• SELECTED TEXT:
# # #
Finding Unindexed Foreign Keys in Oracle

Update: There is a new better version of the query here: https://carsandcode.com/2023/09/01/finding-unindexed-foreign-keys-in-oracle-now-with-index-creation-ddl/

I’ve always been a bit unhappy with most (all?) of the queries you find when searching for “Oracle unindexed foreign keys query” on Google. Certainly, the ones that don’t use listagg to aggregate the constraint columns and the index columns are insane. I realize those queries might have been around since before listagg was available, but listagg was introduced in 11gR2 which was released in 2009.

To that end, the following 33 line query will find all the possibly unindexed foreign key constraints in your database. Since the matching happens on the column names, if you have a difference in column names between the constraint columns and the index columns, you won’t get a match and it will show up in the results as ‘Could be missing’. 99.99 times out of a hundred the index is missing.

I’ve also added the number of rows and last analyzed date from DBA_TABLES (remember, this number of rows may not be accurate as the value is only updated when the table is analyzed) so that the biggest possible offenders would be the first results. Even if the number of rows is small and the statistics are up to date, you’ll pretty much always want to have that foreign key index to eliminate over-locking the detail rows when a master row is updated. In all my years I’ve yet to run across a business application where the ‘index caused too much overhead’ and needed to be removed. I’m not saying those situations don’t exist, but they are exceedingly rare.

If you want to see how Oracle is doing with its schemas, you could change the owner_exclusion_list CTE (Common Table Expression, sometimes called a WITH clause) to something like “select ‘nobody’ from dual’). Right now that CTE gets the list of schemas that are Oracle maintained and adds in the ORDS_METADA and ORDS_PUBLIC_USER schemas which are, for some reason, not marked as Oracle maintained.

Using an APEX page to display the results of the query also allows me to format the last analyzed date using APEX’s “since” formatting, which gives a really good indication of possible stale statistics.

Update: Again, there is a new, better version of this query here: https://carsandcode.com/2023/09/01/finding-unindexed-foreign-keys-in-oracle-now-with-index-creation-ddl/

     with owner_exclusion_list as (          select username from dba_users where oracle_maintained ='Y'
                                   union all select 'ORDS_METADATA' from dual
                                   union all select 'ORDS_PUBLIC_USER' from dual )
        , constraint_columns as ( select owner
                                       , table_name
                                       , constraint_name
                                       , listagg(column_name, ', ') within group(order by position) as constraint_column_list
                                    from dba_cons_columns 
                                    join dba_constraints using (owner, table_name, constraint_name)
# # #
• TASK STATEMENT:
Do these statements agree with the text on unindexed foreign keys in Oracle? Reply yes or no to each, and quote the words that decide it.
1. The release that introduced listagg came out in 2011.
2. The query does its matching on the column names.
3. The writer has come across business applications where the index had to be removed because of too much overhead.

• SOURCE DATA:
# # #
Simulation summary

substitutional F at the O site in a-InGaZnO with In:Ga:Zn = 3:2:1, at an O site originally bonded to Ga at 1.84 Å, In at 2.08 Å, In at 2.11 Å
functional: HSE06 (relaxed in HSE06)
remark: a learned potential made the glass; not checked against measurements; one site in one model
ΔE_rxn of O vacancy filling (½F2 reference, charge 0 → +1, EF = EC, negative when favored): -4.51 eV
ΔE_rxn of O vacancy filling (½F2 reference, charge +2 → +1, EF = EC, negative when favored): -3.90 eV

alpha-alumina, Cu_{Al}, charge -1, spin 1/2, about C1 symmetry, nucleus: Cu with 6 O at 1.92 to 2.16 Å, part of the defect and with the most spin
functional: hybrid DFT (HSE06)
N↑ − N↓ in the atom's Voronoi cell: 0.783 electrons
s-orbital spin population in the atom's PAW sphere: 0.007 electrons
atomic d spin population ρd (PAW sphere): 0.783 electrons

the gas-phase reaction CH3NHCN → CH2NCN + H2
functional: RPBE//PBE0-D3(BJ)
remark: not checked against measurements
heat of reaction, ΔH, at 298 K: 98.7 kJ/mol

uncovered (111) face of rhodium, C atom (bonded to 3 H and O) of intact adsorbed SiMe3(OMe), coverage 1.01 per nm²
functional: PBEsol ΔSCF on r2SCAN+rVV10 geometries
remark: its lab check passed, but had no case like this
C 1s binding energy (referenced to the Fermi level, calibrated to one measured line): 285.76 eV

polar orthorhombic (Pca21) Hf0.5Zr0.5O2 with Mn on 6.25% of the cation sites and compensating vacancies on 3.12% of the O sites, stress-free, one quasi-random Hf15Zr15Mn2O62 cell
functional: DFT-PBEsol
remark: not checked against measurements
calculated bandgap (counting any defect levels): 1.40 eV

dissociation of PbF2 into PbF and F in the gas phase
functional: r2SCAN-D4//ωB97X-D3(BJ)
remark: not checked against measurements
BDE(0 K): 4.49 eV

antipolar orthorhombic (Pbca) HfO2 with Y on 6.25% of the cation sites and compensating vacancies on 1.56% of the O sites, with the dopants filling adjacent cation planes in turn, normal to the polar phase's b axis, stress-free, Hf30Y2O63 cell
functional: DFT-PBEsol
shortest edge length of the pseudo-cubic unit cell: 5.008 Å
bpc (apc ≤ bpc ≤ cpc): 5.072 Å
largest pseudocubic lattice parameter: 5.232 Å

wurtzite-type AlN with calcium substituted on 16.7% and silicon on 16.7% of the cation sites, stress-free, one quasi-random Al32Ca8Si8N48 cell
functional: hybrid DFT (HSE06)
remark: the same calculation in r2SCAN+rVV10 missed its lab check
high-frequency dielectric constant perpendicular to the c axis: 4.35
high-frequency dielectric constant parallel to the c axis: 4.46

the third intermediate in the aqueous cleavage of the Ge-Si bond of GeHF2-SiH3 (a cluster model of SiGe) by F⁻, 3 further explicit waters, etchant at 1 mol/L, associative path; at this point: with the bond broken and a new group on the center
functional: ωB97M-V/SMD//B3LYP-D4
intrinsic atomic orbital (IAO) charge on the Ge center: 1.62 e
q_IAO(leaving Si): -0.26 e
Wiberg bond index of the newly formed Ge–O bond: 0.42

gaseous RuCpH(CO), name: carbonyl(cyclopentadienyl)hydridoruthenium
functional: ωB97M-V//ωB97X-D3(BJ)
Ru(4d) character of the attached electron's orbital at the anion's equilibrium geometry: 54 %
C(2p) character of the attached electron's orbital at the anion's equilibrium geometry: 30 %
Ru(5s) character of the attached electron's orbital at the anion's equilibrium geometry: 8 %
r_rms of the extra electron's orbital in the relaxed anion: 1.8 Å

4H-silicon carbide, Na_{Si}, on the 2a site with 4 C neighbours at a mean 1.88 Å
functional: hybrid DFT (HSE06)
spectral width of the emission at T = 300 K (e⁻ capture, initial q = 0): 0.40 eV

clean (111) facet of Cu, reaction AlMe3 → C3H8Al* + H* (by C-H scission; AlMe3 = trimethylaluminium) at a full inhibitor layer of acetic acid (bound by AcOH → C2H3O2* + ½ H2; 6.7 per nm²), less one molecule per cell,, 1.48 nm² cell, gas at 10 Pa
functional: transition-state theory on r2SCAN+rVV10
remark: not checked against measurements; the inhibitors move aside, over an unknown barrier; with estimated vibrations
log10 of the prefactor of the reaction from the adsorbed state in s⁻¹ at 250 °C: 12.9
log10 of the rate constant from the adsorbed state in s⁻¹ at 250 °C: -1.2

the reaction Ru(cyclo[CCHCHCHCH])(C2H5)(CO)2* → Ru(C2H5)(CO)2* + cyclo[CCHCHCHCH]* on Ru(0001)
functional: harmonic transition-state theory on RPBE//rev-vdW-DF2
base-10 logarithm of the per-site reverse rate constant in s⁻¹ at 300 °C and unit coverages: 3.8

Nb3Sb (Pm-3n), r2SCAN structure
functional: r2SCAN + SOC + Boltzmann transport with a constant mean free path
remark: the same calculation in r2SCAN missed its lab check; the mean Hall coefficient's sign depends on the scattering that is assumed
ordinary low-field Hall coefficient RH at 295 K (negative for electrons): 5.35 ×10⁻¹⁰ m³/C

low-density a-InGaZnO4 (ρ = 5.24 g/cm³), In atom (bonded to 5 O; 2.57 Å from the defect) at interstitial H (charge +1; as a hydroxyl; nearest metals Zn at 2.4 Å, In at 2.6 Å, Zn at 2.6 Å, Zn at 2.8 Å and In at 2.9 Å)
functional: HSE06 on r2SCAN geometries
remark: such values missed their lab check, which had only other elements; a learned potential made the glass
¹¹⁵In quadrupole coupling C_Q (eQV_zz/h): 260 MHz

CuAu-ordered GaAlAs2 (P-4m2), O on As's site, an ordered alloy
functional: G0W0 from r2SCAN + r2SCAN relaxation energies
remark: not converged with the cell's size; not checked against measurements
(+/-) transition level above the valence band: 1.20 eV

dipolar dissociation (DD) channel e⁻ + AsOI → I⁻ + [AsO]⁺ + e⁻ (gas phase)
functional: CCSD(T)//ωB97X-D3(BJ)
remark: not checked against measurements
thermochemical threshold Eth(0 K): 7.43 eV

one Cl atom on free-standing monovacancy (V_C) graphene
functional: r2SCAN+rVV10
remark: r2SCAN+rVV10 missed the one such barrier measured; the atom probably desorbs more easily than it passes
energy barrier from its landing spot through the sheet to the opposite side: 4.04 eV

one Zr atom on free-standing monolayer 1T-SnS2 with one S vacancy in the upper face
functional: HSE06+rVV10 on r2SCAN+rVV10 geometries
remark: the same calculation in r2SCAN+rVV10 missed its lab check; a lower state that displaces an atom of the sheet isn't counted
adsorption energy at the most stable site, relative to the isolated atom (positive = bound): 9.16 eV
lowest-energy-site energy with respect to an adatom on the pristine monolayer: -3.00 eV

α-cristobalite SiO2(101) with 4.9 Si-H per nm², etch step (*O)3SiH + HCl(g) → (*O)2SiHCl + *OH (HCl breaking the Si-O back bond), 1.63 nm² cell
functional: r2SCAN+rVV10
remark: charges from the smooth valence density
Bader charge of the reacting Si atom at the transition state: 3.02 e
Bader charge of the reacting O atom at the transition state: -1.56 e
Bader charge of the reacting Cl atom at the transition state: -0.74 e
Bader charge of the reacting H atom at the transition state: 0.70 e

aluminum (#225), fluorine diffusing interstitially
functional: r2SCAN+rVV10 on rescaled r2SCAN geometries
remark: not checked against measurements
migration energy for three-dimensional diffusion excluding zero-point energy: 0.59 eV
ZPE-corrected 3D migration barrier (ZPE from r2SCAN): 0.59 eV

an isolated pair of neutral Mn and Hf atoms, lowest electronic state found, head-on collision, by centre-of-mass energy
functional: scalar-relativistic Hartree-Fock
remark: not checked against measurements
distance of closest approach at 300 eV: 0.837 Å
distance of closest approach at 1000 eV: 0.629 Å
distance of closest approach at 3000 eV: 0.4542 Å

diffusion of the Cu self-interstitial along the coincidence interface of Al-terminated θ-CuAl2(001) with two sheets of graphene, matched at 3:20 surface cells, rotated by 15°, graphene strained by 3.5% and -0.4%
functional: RPBE+D4
remark: the same calculation in r2SCAN missed its lab check; an idealized interface; its dispersion energy is unsure
Em along [010]: 0.45 eV
Em along [-100]: 0.45 eV
lowest-direction migration energy relative to bulk: -0.23 eV
migration barrier in the easiest direction minus the bulk's, plus the segregation energy: -0.90 eV

dissociation of AlCl2(NC4H8) into AlCl(NC4H8) and Cl in the gas phase, ligand: pyrrolidino
functional: CCSD(T)//ωB97X-D3(BJ)
remark: not checked against measurements
BDE(0 K): 5.11 eV

β-Si3N4 (0001) surface with NH2 and NH densities of 6.0 and 6.0 nm⁻², respectively, reaction N-MoCl4* + NH3 → N-MoCl3(NH2)* + HCl (co-reactant's ligand exchange; following N-H* + MoCl5 → N-MoCl4* + HCl; the grafted Mo is bonded to one N of the surface; one surface proton has also moved), 1.50 nm² cell
functional: r2SCAN+rVV10
ΔE_ZPE of the intrinsic activation barrier (adsorbed state → TS): -0.16 eV
zero-point vibrational contribution to the energy of the activated complex, relative to the separated reactants: -0.04 eV
ZPE contribution to the adsorption energy of the precursor state before reaction: 0.12 eV

the gas-phase ion-pair formation e⁻ + ScH2 → ScH⁺ + H⁻ + e⁻
functional: ωB97M-V//ωB97X-D3(BJ)
remark: not checked against measurements
thermochemical threshold Eth(0 K): 8.19 eV

gas-phase dissociation Au(CNMe)⁺ → Au⁺ + CNMe, CNMe: methyl isocyanide
functional: ωB97M-V//ωB97X-D3(BJ)
remark: not checked against measurements; unsure, as CCSD(T) disagrees
energy change on dissociation at 0 K: 3.57 eV

monoclinic (P21/c) ZrO2 with La on 6.25% of the cation sites, Ce on 3.12% of the cation sites and compensating vacancies on 1.56% of the O sites, stress-free, one quasi-random Zr29La2CeO63 cell
functional: DFT (r2SCAN)
tr(ε^S)/3 (static, relative): 22.0
minimum principal static dielectric constant (clamped, constant strain): 18.4
intermediate principal static κ at fixed strain: 23.0
highest principal static relative permittivity at constant strain: 24.4

gas-phase dissociation Si(nPr)F3 → Si(nPr)F2 + F
functional: B2GP-PLYP-D3(BJ)//ωB97X-D3(BJ)
remark: not checked against measurements
BDE(0 K): 6.99 eV

loss of one O atom from adsorbed RuO4 to the surface, forming RuO3* and O*, on Al-terminated RuAl(100)
functional: harmonic transition-state theory on rev-vdW-DF2
remark: this method missed its lab check on barriers; the surface itself rearranges; the barrier may be too low, as DFT didn't follow the whole path
log10(k1/s⁻¹), forward step, T = 200 °C: 5.5
log10(k1/s⁻¹), forward step, T = 300 °C: 6.9
log10(k1/s⁻¹), forward step, T = 400 °C: 7.9

AlN(0001) with NH2 (θ = 0.75) and NH3 (θ = 0.25) coadsorbed on separate surface Al atoms, etch step *Al + *NH2 + HCl(g) + H2O(g) → *Al-Cl + H2O(g) + NH3(g) (HCl turning NH2 into NH3, with H2O as the proton's relay), 1.00 nm² cell
functional: rev-vdW-DF2//r2SCAN+rVV10
remark: not checked against measurements; the polar slab has an unscreened field
E_coads of both molecules before reaction (negative if bound): -0.82 eV
energy of the separated products relative to the separated reactants: -1.05 eV
energy of reaction from the isolated reactants to the adsorbed products, without desorption: -1.67 eV
total desorption energy of both volatile products: 0.62 eV

zircon-type hafnium silicate, (B_{Si}–H_{i}) defect complex, in its lowest form at each charge
functional: DFT (r2SCAN)
remark: not checked against measurements
lowest eigenvalue of the elastic dipole tensor in charge state 0 (positive for lattice expansion): -9.7 eV
intermediate eigenvalue of the elastic dipole tensor in charge state 0 (positive for lattice expansion): -6.3 eV
highest principal component of the elastic dipole tensor, P_max (charge state 0, positive for expansion of the host): 3.4 eV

Simulation summary

- cristobalite-type PNO (I2_12_12_1, No. 24), neutral vacancy on the P sublattice, 48-atom supercell, referenced to the pure elements: r²SCAN formation energy E_f 9.1 eV
- Ge15Si (P1), neutral Ge vacancy (site 11 of 15), 32-atom cell, Ge-rich: r2SCAN+rVV10 (remark: doubtful) formation energy E_f 2.6 eV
# # #
• OUTPUT:
1. No: "listagg was introduced in 11gR2 which was released in 2009"
2. Yes: "the matching happens on the column names"
3. No: "I’ve yet to run across a business application where the ‘index caused too much overhead’ and needed to be removed"